(EXCERPT begins)

I am running into trouble trying to work with user inputs in Python 3.4. In two different locations in my code, I am asking a user for an input and then checking it for validity. If the user inputs a correct value the first time (in this case, 0 or 1), this works perfectly. However, if the user inputs an incorrect value, causing the function to loop back to the beginning, the original input persists.
For example, if a user types "asdf," the "You have entered an invalid rule number" warning shows up, and the user is again prompted to type the rule. However, if the user then types a valid number, the code loops again, and a forcible cancellation gives me the following error:
File "", line 1, in File "/home/squigglily/gitstore/RCPSP-RAB/RCPSP.py", line 9, in main selected_rule = select_rule() File "/home/squigglily/gitstore/RCPSP-RAB/RCPSP.py", line 572, in select_rule if int(selected_rule) >= 0 and int(selected_rule) <= 1: ValueError: invalid literal for int() with base 10: 'asklawer'
The code that's giving me trouble:
def select_rule():
selected_rule = 0
selected_rule = input("\nPlease type the number corresponding with the "
"prioritization rule you would like to use: "
"\n 0 - No prioritization, ignore all resource constraints"
"\n 1 - Lowest task number prioritization\n")
try:
int(selected_rule) + 1 - 1
except:
print("\nYou have entered an invalid rule number. Please try again.\n")
select_rule()
if int(selected_rule) >= 0 and int(selected_rule) <= 1:
selected_rule = int(selected_rule)
return(selected_rule)
else:
print("\nYou have entered an invalid rule number. Please try again.\n")
select_rule()
You are missing the return to the select_rule() function
You can also do everything in one if
if type(selected_rule) == int and int(selected_rule) >= 0 and int(selected_rule) <= 1:
selected_rule = int(selected_rule)
return(selected_rule)
else:
print("\nYou have entered an invalid rule number. Please try again.\n")
return select_rule()

(EXCERPT ends)

ABOUT THIS EXERCISE —
Answer these questions about the thread on user input above.
1. Which version of Python is the asker working with?
2. What type of error does the asker get after a forcible cancellation?
3. According to the reply, what is missing from the code?

(SOURCE MATERIAL begins)

| 236 | 3.25, 4.52 | 3.05, 4.94 | 5.43, 4.72 | 22.0 23.6 24.0 | 3153 |
| 240 | -0.39, 4.31 | -0.59, 5.90 | 2.54, 3.62 | 31.0 35.9 18.5 | 4333 |
| 244 | -0.53, 1.82 | -1.25, 2.60 | 3.41, 2.05 | 27.2 36.4 12.9 | 3140 |
| 248 | 0.34, 0.99 | -0.08, 1.36 | 4.84, 2.21 | 10.3 19.2 16.7 | 2008 |
| 252 | 1.00, 0.83 | 0.89, 1.03 | 6.07, 4.21 | 3.5 5.3 23.6 | 1777 |
| 256 | 1.23, 0.97 | 1.71, 1.16 | 2.96, 7.57 | 4.1 5.5 31.9 | 2618 |
| 260 | 1.38, 0.80 | 2.29, 2.00 | 0.14, 4.46 | 3.1 10.6 28.5 | 2622 |
| 264 | 1.52, 0.79 | 0.97, 2.92 | 0.64, 2.91 | 3.2 17.8 19.3 | 2671 |
| 268 | 1.78, 0.60 | 0.41, 1.52 | 1.53, 2.00 | 3.1 12.7 10.6 | 1895 |
| 272 | 2.23, 0.66 | 1.04, 0.94 | 2.74, 2.31 | 4.8 4.1 12.6 | 1471 |
| 276 | 2.72, 1.11 | 1.67, 0.97 | 2.77, 4.19 | 7.9 4.4 20.8 | 2025 |
| 280 | 2.65, 2.42 | 1.97, 1.60 | 0.44, 3.89 | 13.0 8.2 25.0 | 2972 |
| 284 | 0.60, 2.51 | 1.29, 1.94 | 0.75, 2.86 | 17.3 10.6 18.5 | 3292 |
| 288 | 0.38, 1.09 | 0.77, 1.81 | 0.15, 3.41 | 10.4 11.8 24.6 | 3227 |
| 292 | 0.78, 0.54 | 0.42, 1.02 | -0.79, 1.98 | 2.3 9.3 31.4 | 2546 |
| 296 | 1.10, 0.32 | 0.74, 0.51 | -0.27, 0.96 | 0.6 2.4 24.7 | 1523 |
| 300 | 1.33, 0.22 | 1.03, 0.31 | 0.26, 0.56 | 0.7 0.6 10.1 | 842 |
| 304 | 1.50, 0.16 | 1.26, 0.22 | 0.64, 0.38 | 1.1 0.6 2.3 | 494 |
| 308 | 1.64, 0.13 | 1.43, 0.16 | 0.93, 0.28 | 1.6 0.9 0.5 | 334 |
| 312 | 1.75, 0.10 | 1.57, 0.13 | 1.15, 0.21 | 2.0 1.3 0.4 | 248 |
| 316 | 1.84, 0.09 | 1.69, 0.11 | 1.33, 0.17 | 2.3 1.7 0.6 | 195 |
| 320 | 1.93, 0.07 | 1.78, 0.09 | 1.48, 0.14 | 2.7 2.1 1.0 | 159 |
| 324 | 2.00, 0.06 | 1.87, 0.08 | 1.61, 0.12 | 2.9 2.4 1.4 | 134 |
| 328 | 2.06, 0.06 | 1.94, 0.07 | 1.72, 0.10 | 3.2 2.7 1.8 | 115 |
| 332 | 2.12, 0.05 | 2.01, 0.06 | 1.81, 0.09 | 3.4 3.0 2.2 | 100 |
| 336 | 2.17, 0.05 | 2.07, 0.05 | 1.89, 0.08 | 3.7 3.2 2.5 | 88.9 |
| 340 | 2.22, 0.04 | 2.12, 0.05 | 1.97, 0.07 | 3.9 3.5 2.8 | 79.6 |
| 344 | 2.26, 0.04 | 2.17, 0.04 | 2.03, 0.06 | 4.0 3.7 3.1 | 71.9 |
| 348 | 2.30, 0.03 | 2.22, 0.04 | 2.09, 0.06 | 4.2 3.9 3.3 | 65.4 |

The imaginary permittivity (top) and the reflectivity at normal incidence (bottom) of polymorph S1 of Ba5Mg4Br18, for light polarised along each Cartesian axis. Each line has an assumed width of 3 cm⁻¹ plus 2% of its frequency.

Without damping, the widest bands of negative permittivity are 171–179 cm⁻¹ along x; 239–249 cm⁻¹ along y; 288–299 cm⁻¹ along z.

## Error bars

The whole strength is 3994 ± 5 km/mol per formula unit. Worked out again, it changes by 4.8 with the Born charges raised by the program's estimate of their error. With the field's response in HSE06 instead it is 4040 km/mol per formula unit, which the error bar leaves out.

The error bars are numerical, and rounded up. They leave out the functional's own error, which is usually the larger, and all effects of temperature.

## Limits

Widths are assumed. Overtones, combinations, free carriers and the shifts that a powder's grains cause are left out.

(SOURCE MATERIAL ends)

ANSWER BOX —
1. The asker is working with Python 3.4.
2. The asker gets a ValueError ("invalid literal for int() with base 10").
3. The code is missing the return on the call to the select_rule() function.